Learning to Track at 100 FPS with Deep Regression Networks (GOTURN)

Abstract — 摘要

Machine learning based approaches to tracking have typically addressed the problem by learning a model of the tracked object's appearance online during test time. This online learning approach limits the expressiveness of the model and requires careful engineering. We propose a tracker that learns to track objects in a purely offline manner, using a deep regression network trained on a large set of videos with tracking annotations. Our tracker, GOTURN (Generic Object Tracking Using Regression Networks), does not perform any online model updating, and thus tracks at 100 frames per second. Despite its simplicity and speed, GOTURN outperforms state-of-the-art online learning approaches on the VOT2014 benchmark. We also show that by training on a large and diverse dataset, the tracker learns to generalize to track novel objects without further training.

基於機器學習的追蹤方法通常透過在測試時線上學習被追蹤物件的外觀模型來解決問題。此線上學習方法限制了模型的表達力且需要細心的工程設計。我們提出一種以純粹離線方式學習追蹤物件的追蹤器，使用在大量帶追蹤標註影片上訓練的深度迴歸網路。我們的追蹤器 GOTURN（使用迴歸網路的通用物件追蹤）不執行任何線上模型更新，因此能以每秒 100 幀的速度追蹤。儘管簡潔且快速，GOTURN 在 VOT2014 基準上超越了最先進的線上學習方法。我們還展示透過在大型多樣化資料集上訓練，追蹤器學會了泛化到追蹤新物件而無需進一步訓練。

段落功能提出離線迴歸式追蹤的核心主張。

邏輯角色挑戰「追蹤需要線上學習」的傳統觀念，建立離線追蹤的可行性。

論證技巧 / 潛在漏洞100 FPS 的速度和離線訓練的簡潔性形成強烈的實用性論述。
◆ ◆ ◆ ◆ ◆ ◆ ◆
*THE PROBLEM*:
Using the abstract on the GOTURN tracker, give brief answers to the following:
(a) What does the name GOTURN stand for?
(b) At what speed does the tracker run?
(c) On which benchmark does it outperform state-of-the-art online learning approaches?
◆ ◆ ◆ ◆ ◆ ◆ ◆
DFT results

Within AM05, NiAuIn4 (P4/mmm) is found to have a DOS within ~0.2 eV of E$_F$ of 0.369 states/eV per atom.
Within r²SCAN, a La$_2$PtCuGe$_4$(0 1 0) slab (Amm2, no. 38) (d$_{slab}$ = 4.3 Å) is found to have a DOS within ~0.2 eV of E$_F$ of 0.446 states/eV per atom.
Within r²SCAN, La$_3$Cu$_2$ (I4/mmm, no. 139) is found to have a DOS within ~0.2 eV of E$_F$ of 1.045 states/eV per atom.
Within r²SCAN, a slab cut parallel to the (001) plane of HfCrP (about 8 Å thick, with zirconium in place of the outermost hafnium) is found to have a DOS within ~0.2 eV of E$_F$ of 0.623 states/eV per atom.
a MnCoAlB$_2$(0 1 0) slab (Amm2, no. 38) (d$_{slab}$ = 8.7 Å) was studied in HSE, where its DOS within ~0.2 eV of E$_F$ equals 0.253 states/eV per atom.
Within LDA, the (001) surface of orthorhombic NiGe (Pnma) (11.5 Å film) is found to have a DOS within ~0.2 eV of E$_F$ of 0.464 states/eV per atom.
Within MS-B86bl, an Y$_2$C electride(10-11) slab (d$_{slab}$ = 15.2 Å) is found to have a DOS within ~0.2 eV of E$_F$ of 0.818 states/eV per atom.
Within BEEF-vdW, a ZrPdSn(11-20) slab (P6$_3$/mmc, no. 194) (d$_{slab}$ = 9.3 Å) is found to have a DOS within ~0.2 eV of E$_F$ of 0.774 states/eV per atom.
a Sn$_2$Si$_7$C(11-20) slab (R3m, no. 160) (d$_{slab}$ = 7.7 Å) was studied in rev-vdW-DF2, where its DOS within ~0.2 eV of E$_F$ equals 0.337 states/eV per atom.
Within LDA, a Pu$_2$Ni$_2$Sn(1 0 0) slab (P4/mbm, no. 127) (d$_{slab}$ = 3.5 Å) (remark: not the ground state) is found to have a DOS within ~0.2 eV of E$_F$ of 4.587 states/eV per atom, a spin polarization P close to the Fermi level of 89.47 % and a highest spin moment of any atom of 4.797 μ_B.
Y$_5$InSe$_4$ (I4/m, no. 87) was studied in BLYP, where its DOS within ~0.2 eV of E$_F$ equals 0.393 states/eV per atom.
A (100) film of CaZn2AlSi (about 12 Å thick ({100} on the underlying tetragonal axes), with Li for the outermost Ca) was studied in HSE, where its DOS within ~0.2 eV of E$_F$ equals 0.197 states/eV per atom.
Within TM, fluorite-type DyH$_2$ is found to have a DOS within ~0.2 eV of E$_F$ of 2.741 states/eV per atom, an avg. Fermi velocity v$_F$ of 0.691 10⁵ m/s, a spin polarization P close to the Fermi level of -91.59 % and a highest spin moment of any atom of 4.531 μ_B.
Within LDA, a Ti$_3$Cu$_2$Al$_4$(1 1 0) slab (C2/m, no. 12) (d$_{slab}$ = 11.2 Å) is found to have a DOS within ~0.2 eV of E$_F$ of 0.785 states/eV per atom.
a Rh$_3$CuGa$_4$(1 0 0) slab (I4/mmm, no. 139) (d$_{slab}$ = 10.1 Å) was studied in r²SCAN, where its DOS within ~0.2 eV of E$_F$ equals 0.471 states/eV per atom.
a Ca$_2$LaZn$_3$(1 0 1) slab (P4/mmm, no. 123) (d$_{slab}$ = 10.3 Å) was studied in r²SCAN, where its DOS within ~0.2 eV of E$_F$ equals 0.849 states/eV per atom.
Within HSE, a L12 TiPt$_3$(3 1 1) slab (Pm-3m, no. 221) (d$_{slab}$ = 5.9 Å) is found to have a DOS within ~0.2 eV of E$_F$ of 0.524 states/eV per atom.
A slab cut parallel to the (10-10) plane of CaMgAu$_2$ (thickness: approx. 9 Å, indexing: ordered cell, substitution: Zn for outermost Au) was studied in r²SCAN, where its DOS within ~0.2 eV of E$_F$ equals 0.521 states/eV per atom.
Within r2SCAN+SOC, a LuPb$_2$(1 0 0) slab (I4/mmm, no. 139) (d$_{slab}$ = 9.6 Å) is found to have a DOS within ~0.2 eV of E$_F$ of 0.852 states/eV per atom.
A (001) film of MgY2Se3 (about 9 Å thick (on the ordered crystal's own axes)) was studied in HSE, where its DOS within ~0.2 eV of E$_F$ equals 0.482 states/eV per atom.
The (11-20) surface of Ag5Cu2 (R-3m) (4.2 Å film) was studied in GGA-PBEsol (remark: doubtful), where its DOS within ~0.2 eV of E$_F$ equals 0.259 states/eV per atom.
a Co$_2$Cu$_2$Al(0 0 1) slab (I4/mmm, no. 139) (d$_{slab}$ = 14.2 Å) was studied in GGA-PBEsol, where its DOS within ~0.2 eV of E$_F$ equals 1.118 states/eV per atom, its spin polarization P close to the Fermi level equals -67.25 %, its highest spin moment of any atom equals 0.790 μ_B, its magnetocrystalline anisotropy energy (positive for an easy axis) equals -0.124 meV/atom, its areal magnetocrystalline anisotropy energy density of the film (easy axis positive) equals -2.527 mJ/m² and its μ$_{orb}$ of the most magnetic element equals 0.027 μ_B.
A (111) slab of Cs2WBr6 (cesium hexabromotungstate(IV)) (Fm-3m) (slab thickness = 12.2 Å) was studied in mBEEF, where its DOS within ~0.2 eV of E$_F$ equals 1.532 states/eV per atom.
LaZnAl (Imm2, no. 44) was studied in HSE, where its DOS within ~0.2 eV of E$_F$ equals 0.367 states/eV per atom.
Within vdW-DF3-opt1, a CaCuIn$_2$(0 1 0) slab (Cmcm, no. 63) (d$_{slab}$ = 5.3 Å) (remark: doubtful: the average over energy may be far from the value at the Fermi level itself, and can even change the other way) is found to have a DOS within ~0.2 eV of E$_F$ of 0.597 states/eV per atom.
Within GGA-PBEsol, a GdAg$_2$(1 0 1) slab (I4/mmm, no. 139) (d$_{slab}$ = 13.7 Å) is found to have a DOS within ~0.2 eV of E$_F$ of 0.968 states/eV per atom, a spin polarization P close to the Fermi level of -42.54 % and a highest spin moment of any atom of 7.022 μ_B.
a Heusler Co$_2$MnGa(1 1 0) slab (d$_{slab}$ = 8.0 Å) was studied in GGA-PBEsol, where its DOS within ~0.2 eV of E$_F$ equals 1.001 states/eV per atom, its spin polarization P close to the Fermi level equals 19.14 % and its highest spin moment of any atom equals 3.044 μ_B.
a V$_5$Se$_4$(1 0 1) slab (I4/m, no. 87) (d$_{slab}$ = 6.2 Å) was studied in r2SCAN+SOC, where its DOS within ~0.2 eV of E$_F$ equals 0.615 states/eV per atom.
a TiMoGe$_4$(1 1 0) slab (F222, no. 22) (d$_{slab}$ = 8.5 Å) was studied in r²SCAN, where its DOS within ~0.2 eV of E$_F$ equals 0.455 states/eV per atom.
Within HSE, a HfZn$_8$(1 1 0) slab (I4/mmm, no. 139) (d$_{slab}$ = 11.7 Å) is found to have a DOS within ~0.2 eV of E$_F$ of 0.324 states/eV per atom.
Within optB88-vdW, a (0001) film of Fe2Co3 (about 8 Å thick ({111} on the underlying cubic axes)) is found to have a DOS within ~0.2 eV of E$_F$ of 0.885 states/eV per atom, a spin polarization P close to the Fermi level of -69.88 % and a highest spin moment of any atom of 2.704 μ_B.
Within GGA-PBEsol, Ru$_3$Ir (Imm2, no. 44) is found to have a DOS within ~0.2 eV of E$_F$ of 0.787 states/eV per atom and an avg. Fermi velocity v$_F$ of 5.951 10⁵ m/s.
◆ ◆ ◆ ◆ ◆ ◆ ◆
*ANSWER SECTION*:
(a) Generic Object Tracking Using Regression Networks
(b) 100 frames per second
(c) The VOT2014 benchmark